Your objective: Take every line of the material below that includes the string "electrons" and copy it out.

──────── Data extract ────────

Simulation summary

LDA on r²SCAN+rVV10 geometries gives a free-standing (111) film of 5 cation layers cut from monoclinic (P21/c) ZrO2 (with 4 H2O taken up on each face per 49 Å² cell) (remark: the same calculation in r2SCAN+rVV10 missed its lab check) an E_surf (mean of both faces, relative to the crystal and free H2O at 0 K) of -0.51 J/m² and a mean H2O uptake energy per molecule, relative to the adsorbate-free film (negative if downhill) of -1.565 eV.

crystal & space group & functional & result \\
\hline
LaAg6Al6 & Immm & r²SCAN & modulus of rigidity 42.5 GPa; Young's modulus (Y) 111 GPa; Poisson's ratio (μ) 0.31; crystal density 6.77 g cm⁻³; modulus of hydrostatic compression 94.8 GPa; universal anisotropic index 0.27 \\
Co2AuTe4 & Fd-3m & r²SCAN & Co-3d N(E_F) per eV per Co atom 0.31; Au-5d N(E_F) per eV per Au atom 0.12; Te-5s N(E_F) per eV per Te atom 0.005; Te-5p N(E_F) per eV per Te atom 0.33 \\
Rb2BiPaO6 & Fm-3m, no. 225 & r²SCAN & E_hull 0.0 meV atom⁻¹; E_coh 5.05 eV atom⁻¹; crystal density 7.41 g cm⁻³; E_form (SOC) -2.295 eV atom⁻¹ \\
AgTi2S4 & C2/m, no. 12 & r²SCAN & electronic density of states at the Fermi level N(E_F) 0.55 per eV per atom \\
Zr4TiFe5 & P4/mmm, no. 123 & r²SCAN & average Bader volume of Zr 14.7 Å3; average Bader volume of Ti 11.1 Å3; average Bader volume of Fe 18.3 Å3 \\
InGa8 & I4/mmm, no. 139 & r²SCAN & average Bader volume of In 21.1 Å3; average Bader volume of Ga 18.5 Å3 \\
Sr3Pd3Cu & C2/m, no. 12 & r²SCAN & Drude plasma energy ħΩ_p 2.86 eV; RMS Fermi velocity 5.16 ×10⁵ m/s; bulk resistivity × electron mean free path 33.4 ×10⁻¹⁶ Ω m²; minimum unscreened plasma frequency 2.27 eV; maximum plasma energy ħω_p 3.49 eV; ρ_0λ along the best axis 26.1 ×10⁻¹⁶ Ω m² \\
MgZnGa & C2/m, no. 12 & r²SCAN & single-crystal elastic constant C46 7.3 GPa \\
First-principles data

At the EAM (force field) level, L12 MgAg3 [Pm-3m] shows a bulk modulus K of 84 GPa.
According to SevenNet-0 (machine-learned potential), In4Al2AsSb5 [P3m1] has a bulk modulus K of 42 GPa.
At the PET-OMat-S (machine-learned potential) level, Ga2PAs [Pmn21] (on the lattice of In2PAs) shows a bulk modulus K of 17 GPa.
According to WC, ordered In0.5Al0.5P0.5Sb0.5 [P-4m2] has a bulk modulus K of 60 GPa.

First-principles data

The (10-11) surface of Y6IrO12 in R-3 (ending in O over O and Y, from the bulk band edges) was studied in DFT-HSE06, where its E_vac − E_VBM equals 7.04 eV. Within r²SCAN+U, the (010) surface of CrVMoO7 in P-1 (ending in O over CrO2) is found to have a surface energy of 0.38 J/m². Sc vacancy in Sr2ScGaO5 in Ima2 was studied in DFT-HSE06, where its (−3/−1) defect level above the top of the valence band equals 1.51 eV and its (−3/−1) defect level below the bottom of the conduction band equals 3.00 eV. A (0001) slab of ordered Ca2Ge0.5Si0.5 in No. 166 (Ca-terminated, with Ge beneath, from the bulk band edges) was studied in DFT-HSE06, where its E_vac − E_CBM equals 2.14 eV.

Simulation summary

- CdAl4 in R-3m: r²SCAN average DOS within approximately ±0.2 eV of the Fermi level 0.400 states/eV per atom
- ordered In0.5Al0.5P0.5Sb0.5 in R3m, on the lattice of InGaPSb: PBE average DOS within approximately ±0.2 eV of the Fermi level 0.074 states/eV per atom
Simulation summary

When O5TaV (Pnma) is measured, the volume is 16.19 Å³/atom (diffraction).
Q: What does DFT (PBEsol) give for O5TaV (space group I4mm, tetragonal)?
A: The volume is 17.0 Å³ per atom.

Q: What does PBE+U give for Mn2O3Zn (space group Immm, orthorhombic)?
A: The magnetization M is 0.00 Bohr magnetons per atom.

Q: What does DFT (PBEsol) give for BrKO3 (space group R3m, rhombohedral) (remark: without LO-TO splitting)?
A: The maximum zone-center phonon frequency (no LO-TO splitting) is 769 1/cm.

In the lab, HfO2 (tetragonal, P42/nmc) shows a density of 10.01 g/cm³ (theoretical density).
Q: What does DFT (PBE) give for rutile hafnium oxide?
A: The density ρ is 9.143 g/cc, the average nearest-neighbor distance is 2.098 angstrom, the a-axis length is 4.865 angstrom, the unit cell dimension c is 3.230 angstrom and the minimum nearest-neighbour distance for Hf is 2.098 angstrom.

Task: estimate the DFT (PBEsol) result for N4NbTi2V (space group C2/m, monoclinic).
Answer: density of states N(E) averaged over approximately EF ± 0.2 eV 0.477 states/eV per atom

Q: What does DFT (r2SCAN) give for Cr2F18Li6Ti (space group P-3m1, trigonal)?
A: The maximum local spin moment is 1.980 Bohr magnetons.

Q: What does DFT (PBEsol) give for Sr2RuNbO6 (space group I4/m) (+0.8% biaxial strain in the (001) plane)?
A: The density of states N(E) averaged over approximately EF ± 0.2 eV is 0.338 states/eV per atom, the DOS spin polarization near EF is -70.07 %, the maximum local spin moment is 0.743 Bohr magnetons, the strain energy is 1.455 meV atom⁻¹ and the avg. in-plane stress (+ = tension) is 2.637 GPa.

Q: What does DFT (PBEsol) give for Fe2OSe (space group Cmmm) (+2% biaxial strain in the (001) plane)?
A: The magnetization M is 0.00 Bohr magnetons per atom.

Calculated properties

| compound | method | remark | result |
|---|---|---|---|
| NaCl(100) on top of CsPbCl₃(110), coincidence cell 2 | r2SCAN+rVV10 | - | work of separation per unit area 0.225 J m⁻²; shortest interatomic distance across the interface 2.72 Å; interface dipole -0.485 eV |
| rhombohedral Al₂O₃(0001) on top of InSe(0001) (P6̄m2) | r2SCAN+rVV10 | - | work of separation per unit area 0.390 J m⁻²; shortest interatomic distance across the interface 2.84 Å; interface dipole 0.324 eV |
| MgO(100) on top of BaMgF₄(010) | r2SCAN+rVV10 | - | work of separation per unit area 0.692 J m⁻²; shortest interatomic distance across the interface 2.03 Å; interface dipole 0.325 eV |
| PtCoO₂(011̄2) on top of TiH₂(101) | r2SCAN+rVV10 | - | work of separation per unit area 2.61 J m⁻²; shortest interatomic distance across the interface 1.77 Å; CPD 0.976 eV |
| Al₄CO₄(010) on top of SrAl₄O₇(100) | r2SCAN+rVV10 | - | work of separation per unit area 1.31 J m⁻²; shortest interatomic distance across the interface 1.73 Å; interface dipole 1.61 eV |
| Sb(0001) on top of CaI₂(0001) | r2SCAN+rVV10 | this method failed a lab check: work of separation | work of separation per unit area 0.217 J m⁻² |
| InTe(100) on top of ZnF₂(100) | r2SCAN+rVV10 | this method failed a lab check: work of separation | work of separation per unit area 0.231 J m⁻² |
| AlAs(110) on top of PbS(100) | r2SCAN+rVV10 | - | work of separation per unit area 0.488 J m⁻²; shortest interatomic distance across the interface 2.35 Å; interface dipole 1.22 eV |
| Fm-3m SrCl2(111) on P-3m1 Ba5Nb4O15(0001) | r2SCAN+rVV10 | - | work of separation per unit area 0.232 J m⁻²; shortest interatomic distance across the interface 3.26 Å; interface dipole 0.282 eV |
| Fm-3m Al(110) on R-3m BaGeF6(11-20), fit 3 | r2SCAN+rVV10 | this method failed a lab check: work of separation | work of separation per unit area 0.301 J m⁻² |
| Ag(111) on top of GaP(111)B | r2SCAN+rVV10 | this method failed a lab check: work of separation | work of separation per unit area 1.45 J m⁻² |
| TiN(001) on a ZnF₂(100) substrate | r2SCAN+rVV10 | this method failed a lab check: a work of adhesion's change between two substrates | interface separation energy 1.11 J m⁻²; work of adhesion (capped at twice the metal surface energy) 1.11 J m⁻²; contact angle θ 112 degrees |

Calculated properties

Q: What does r²SCAN+D3(BJ) give for AlCu$_{2}$InO$_{4}$ [P$\bar{3}$m1] (+2% biaxial strain in the (10-10) plane)?
A: The E$_{strain}$ is 10.09 meV per atom and the mean biaxial stress (tension positive) is 6.798 GPa.

Task: estimate the PBE result for MgZnO2 [P3m1] (-1% biaxial strain in the (0001) plane) (remark: without LO-TO splitting).
Answer: ω$_{max}$(Γ) 524 cm^-1

Q: What does MACE-MPA-0 (machine-learned potential) give for Cr$_{2}$NbSi$_{6}$ [C222]?
A: The lowest zone-center optical phonon frequency (negative if imaginary) is 180.8 cm^-1.

Task: estimate the revPBE+D3(BJ) result for Ca$_{2}$Cl$_{7}$K$_{3}$ [I4/mmm].
Answer: ΔE$_{f}$ -2.37 eV/atom

Q: What does PBEsol give for Na$_{2}$NbO$_{6}$Ta [P4/mmm] (-4.5% uniaxial strain along [100])?
A: The theoretical lowest direct bandgap is 2.050 eV.

Task: estimate the r2SCAN result for Cd$_{6}$S$_{3}$Se$_{2}$Te [Cm].
Answer: minimum first-shell distance around S 2.552 Å and longest center-to-vertex distance in the S coordination polyhedron 2.588 Å

Task: estimate the r2SCAN result for BaP$_{2}$Pb$_{2}$ [P$\bar{3}$m1].
Answer: lowest zone-center optical phonon frequency (negative if imaginary) 40.92 cm^-1

Task: estimate the r²SCAN+D3(BJ) result for NbS$_{4}$Se$_{4}$W$_{3}$ [Pm].
Answer: minimum first-shell distance around Nb 2.432 Å and longest center-to-vertex distance in the Nb coordination polyhedron 2.586 Å

Q: What does PBEsol+D3(BJ) give for beta-indium monoselenide [P6$_{3}$/mmc]?
A: The V/N is 28.5 Å^3/atom.

Q: What does MACE-MPA-0 (machine-learned potential) give for Ni$_{2}$Si$_{2}$Y [I4/mmm]?
A: The V/N is 15.2 Å^3/atom.
In experiments on Ni2Si2Y (I4/mmm), the volume is 14.97 Å³/atom (diffraction).

Q: What does GFN1-xTB (tight binding) give for Mo$_{3}$S$_{5}$Se$_{3}$W [P3m1] (-1.6% biaxial strain in the (0001) plane) (remark: doubtful: it relaxed to a cell whose proportions differ from the given one's by over 8%)?
A: The theoretical band-gap energy is 0.84 eV.

Q: What does PBE give for Al3S4 [Fd-3m] (+3.38% shear strain between [001] and [110])?
A: The theoretical band-gap energy is 0.00 eV.

Task: estimate the rev-vdW-DF2 result for Sn3GeO4 [Cm] (+2% uniaxial strain along [001]).
Answer: V/N 17.3 Å^3/atom

Task: estimate the PBE result for Co$_{2}$RuSi [Fm$\bar{3}$m] (remark: doubtful: the cell is unstable against strain in DFT).
Answer: single-crystal elastic constant C11 168.8 GPa, single-crystal elastic constant C12 236.5 GPa and single-crystal elastic constant C44 67.19 GPa

Q: What does PBE give for VW [Cmmm] (-3% biaxial strain in the (001) plane)?
A: The a is 3.005 Å, the unit cell dimension b is 4.317 Å, the c lattice constant is 4.443 Å, the density ρ is 13.53 g/cm3, the mean nearest-neighbour distance is 2.630 Å and the minimum first-shell distance around W is 2.630 Å.

Task: estimate the PBE+D3 result for defect chalcopyrite cadmium gallium selenide [I$\bar{4}$] (+1.5% biaxial strain in the (110) plane).
Answer: theoretical band-gap energy 1.35 eV
Measurements on unstrained CdGa2Se4 (I-4) find a band gap of 2.43 eV.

vdW-DF3-opt2 run on zinc blende BN finished: calculated band gap = 4.47 eV [measured: band gap = 6.4 eV (zincblende, 300 K)]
Calculated properties

At the BEEF-vdW level, La6Ag3Au (space group Amm2) shows an atomic volume of 30 Å3/atom.
According to r2SCAN+D3(BJ), Sb2SSe2 (space group R3m) has an atomic volume of 26 Å3/atom.
According to DFT (PBEsol), SrLa2 (space group I4/mmm) has an atomic volume of 39 Å3/atom.
At the hybrid DFT (HSE06) level, Nb2SnC (space group Cmcm) shows an atomic volume of 16 Å3/atom.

DFT results

We ran DFT (PBEsol) on In₄GaSb₂As₃ (Cm) and found that its volume is 29 Å³ per atom.
When CuInW₂O₈ (C2/c) is calculated with DFT (PBE), the volume is 12 Å³ per atom. Measurements on it find a volume of 11.68 Å³/atom (diffraction).
When 3R-CaSi₂ (R3̄m) is calculated with DFT (PBEsol), the volume is 22 Å³ per atom. When CaSi2 (P-3m1) is measured, the volume is 22.25 Å³/atom (diffraction).
When In₃Ga₃B₂N₈ (Cm) is calculated with DFT (PBE), the volume is 12 Å³ per atom.
When Al₂CS (P3m1) is calculated with DFT (PBE), the volume is 16 Å³ per atom.
We ran r2SCAN meta-GGA on HfTi₃ (P6₃/mmc) and found that its volume is 19 Å³ per atom.
When CoNiAl (P3m1) is calculated with DFT (PBEsol), the volume is 11 Å³ per atom.
We ran PET-OMat-S (machine-learned potential) on PbSiC₂ (P3m1) and found that its volume is 14 Å³ per atom.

Computed values

[LDA] vulcanite (copper monotelluride), (001) slab: surface energy γ = 0.11 J/m²
[r2SCAN] cubic LiMgCuAl (F-43m, No. 216), (100) slab: surface energy γ = 0.86 J/m²
[r2SCAN] monoclinic RuSi15B8P8 (C2, No. 5), (221) slab (remark: may be polar): surface energy γ = 1.60 J/m²
[r2SCAN] hexagonal BaAgZn (P6_3/mmc, No. 194), (11-24) slab: surface energy γ = 0.57 J/m²
[r2SCAN] MnCuGa (P63/mmc), (11-24) surface: surface energy γ = 1.39 J/m²
[r2SCAN] orthorhombic Na2BaSi4 (Ima2, No. 46), (010) slab: surface energy γ = 0.38 J/m²
[r2SCAN+rVV10] K2Zn3S4 (Ibam), (123) surface: surface energy γ = 0.47 J/m²
[PBEsol] orthorhombic La3Pd4Zn4 (Immm, No. 71), (114) slab: surface energy γ = 1.08 J/m²
[r2SCAN] rhombohedral Hg8Zn7CrO16 (R-3m, No. 166), (01-12) slab: surface energy γ = 0.46 J/m²
[r2SCAN] cubic Cu2MnTe2 (F-43m, No. 216), (100) slab: surface energy γ = 0.40 J/m²
[r2SCAN] tetragonal Th2Ge (I4/mcm, No. 140), (110) slab: surface energy γ = 1.45 J/m²
[r2SCAN] orthorhombic ScRh4Si2 (Pnma, No. 62), (001) slab: surface energy γ = 2.02 J/m²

Simulation summary

Compound	Functional	Remark	Result
amorphous Si0.62B0.38O1.102N0.472	r²SCAN with HSE06's shift	a learned potential made the glass	calculated E_Tauc 5.69 eV; refractive index at 633 nm 1.616
amorphous In20Ge16Te64 (at.%)	r²SCAN with HSE06's shift	a learned potential made the glass; this method failed a lab check: Tauc gap, between like materials	calculated E_Tauc 0.606 eV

First-principles data

According to DFT-HSE06, BaBi2Al2O7 (space group R32) (-1% uniaxial strain along [0001]) has a strain averaged over the two transverse directions of 0.171 %.

According to PET-OMat-S (machine-learned potential), hexagonal In2ZnLu6 (space group #189) has a lowest optical-branch frequency at the BZ center (negative for an imaginary mode) of 40.55 1/cm.

At the DFT-r2SCAN level, orthorhombic Sb4N6O (space group #58) shows an effective mass of electrons of 0.28 mₑ.

According to DFT-HSE06, Y2TiAu6 (space group P6/mmm) (remark: doubtful) has a N(E) within ~0.2 eV of E_F of 0.546 states/eV per atom.

At the DFT-r2SCAN level, cubic Ag7Co (space group #225) (remark: not the ground state) shows a formation energy per atom of 0.14 eV atom⁻¹.

According to HLE17, HfZr2Pt4As4 (space group I-42m) has a calculated band gap of 0.49 eV.

At the DFT-r2SCAN level, rhombohedral InSbF6 (space group #148) shows a formation energy per atom of -2.43 eV atom⁻¹.

At the DFT-PBEsol level, monoclinic MgCu2GeS2Te2 (space group #5) shows an effective mass of electrons of 0.09 mₑ.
Q: What does r2SCAN+rVV10 give for cubic C(110)/In4Sn3O12(001)?
A: The minimum distance across the interface d_min is 1.38 Å.

Q: What does r2SCAN+rVV10 with HSE06 band edges give for 1L-MgAl2S4/1L-PtTeSe?
A: The conduction band offset of the top layer with respect to the bottom layer is 1.539 eV.

Q: What does HSE06 hybrid DFT give for an AgInS2(110)/AlInP2(100) [zincblende (110)] junction (remark: not checked against measurements)?
A: The valence band offset of the film with respect to the substrate is -0.46 eV and the conduction band offset of the film with respect to the substrate is -1.19 eV.

Task: estimate the HSE06+SOC result for Mg0.5625Cd0.4375Se/CdTe0.0625S0.9375, strained to InP (001).
Answer: conduction band offset of the second layer with respect to the first layer -0.557 eV, valence band offset of the first layer with respect to the second layer -0.104 eV, calculated band gap Eg of the first layer 2.450 eV and calculated band gap Eg of the second layer 1.790 eV

Q: What does r2SCAN meta-GGA give for amorphous Si0.8Hf0.2O1.45N0.36 on GaN (remark: a learned potential made the glass)?
A: The density ρ of the insulating film is 3.555 g/cm³ and the high-frequency dielectric constant of the insulator is 2.685.

Q: What does r2SCAN+rVV10 give for Fm-3m VN(100) on P63/mmc MgMoN2(10-12) (remark: this method failed a lab check: work of separation)?
A: The work of separation W_sep is 2.48 J m⁻².

Task: estimate the r2SCAN+rVV10 with HSE06 band edges result for P43212 Cu2S(102) on Pnma GeSe(100).
Answer: valence band offset of the film with respect to the substrate 0.15 eV and conduction band offset of the film with respect to the substrate 0.13 eV

Task: estimate the r2SCAN+rVV10 result for Ag(001) on V2O5(001) (shcherbinaite structure) (remark: this method failed a lab check: a work of adhesion's change between two substrates).
Answer: work of separation W_sep 0.82 J m⁻², work of adhesion (lesser of the work of separation and twice the metal surface energy) 0.82 J m⁻² and Young contact angle θY 112 degrees

Task: estimate the r2SCAN meta-GGA result for arsenic replacing silicon at the interface between NiSi(001) and Si(001) (at a coverage of 0.56 × 10¹⁴ atoms cm⁻²) (remark: an idealized interface; this method failed its lab check).
Answer: dopant-induced shift of the electron Schottky barrier -0.06 eV

Q: What does r2SCAN+rVV10 with HSE06 band edges give for Pnma LaLuO3(001) on Pbam PbZrO3(100)?
A: The valence band offset of the film with respect to the substrate is -1.62 eV and the conduction band offset of the film with respect to the substrate is 1.40 eV.

Task: estimate the a dielectric-dependent hybrid+SOC result for PbTi0.5Hf0.5O3/BaSnO3, strained to NdScO3 (001) (remark: this method failed a lab check: barrier for electrons).
Answer: conduction band offset of the second layer with respect to the first layer -1.128 eV

Q: What does r2SCAN with hybrid band edges give for amorphous Ta0.8Zr0.2O2.4/SiGe3 (remark: a learned potential made the glass; this method failed its lab check)?
A: The conduction band offset of the insulator with respect to the semiconductor is 1.253 eV and the valence band offset of the semiconductor with respect to the insulator is 3.492 eV.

MnAl2 (space group P4/mmm, no. 123) by r²SCAN -> density 3.67 g/cm³, energy above competing phases 101 meV/atom, cohesive energy 3.63 eV/atom, states at Fermi level 0.58 per eV per atom
Cu2GaBS4 (space group I-4, no. 82) by r²SCAN -> density 4.29 g/cm³, energy above competing phases 9 meV/atom, cohesive energy 4.15 eV/atom
BiCdO2Cl (space group P2_1/m, no. 11) by r²SCAN+rVV10 -> density 6.97 g/cm³, energy above competing phases -7 meV/atom, cohesive energy 3.61 eV/atom
Dy2MnIr3 (space group P6_3/mmc, no. 194) by r²SCAN -> density 14.99 g/cm³, energy above competing phases 15 meV/atom, states at Fermi level 0.65 per eV per atom
SrMg2Bi2 (space group P-3m1) by r²SCAN+rVV10 -> density 5.82 g/cm³, energy above competing phases -105 meV/atom, cohesive energy 2.89 eV/atom
Ru7IrO16 (space group Immm, no. 71) by r²SCAN -> density 7.62 g/cm³, energy above competing phases 0 meV/atom, cohesive energy 5.19 eV/atom, states at Fermi level 0.35 per eV per atom
CuBSeS (space group Cc) by r²SCAN -> density 4.99 g/cm³, energy above competing phases 35 meV/atom, cohesive energy 4.19 eV/atom
Tl2Hg5Te8 (space group I-4m2, no. 119) by r²SCAN+rVV10 -> density 7.61 g/cm³, energy above competing phases 32 meV/atom, cohesive energy 2.03 eV/atom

────────

Written response:
At the DFT-r2SCAN level, orthorhombic Sb4N6O (space group #58) shows an effective mass of electrons of 0.28 mₑ.
At the DFT-PBEsol level, monoclinic MgCu2GeS2Te2 (space group #5) shows an effective mass of electrons of 0.09 mₑ.
Task: estimate the a dielectric-dependent hybrid+SOC result for PbTi0.5Hf0.5O3/BaSnO3, strained to NdScO3 (001) (remark: this method failed a lab check: barrier for electrons).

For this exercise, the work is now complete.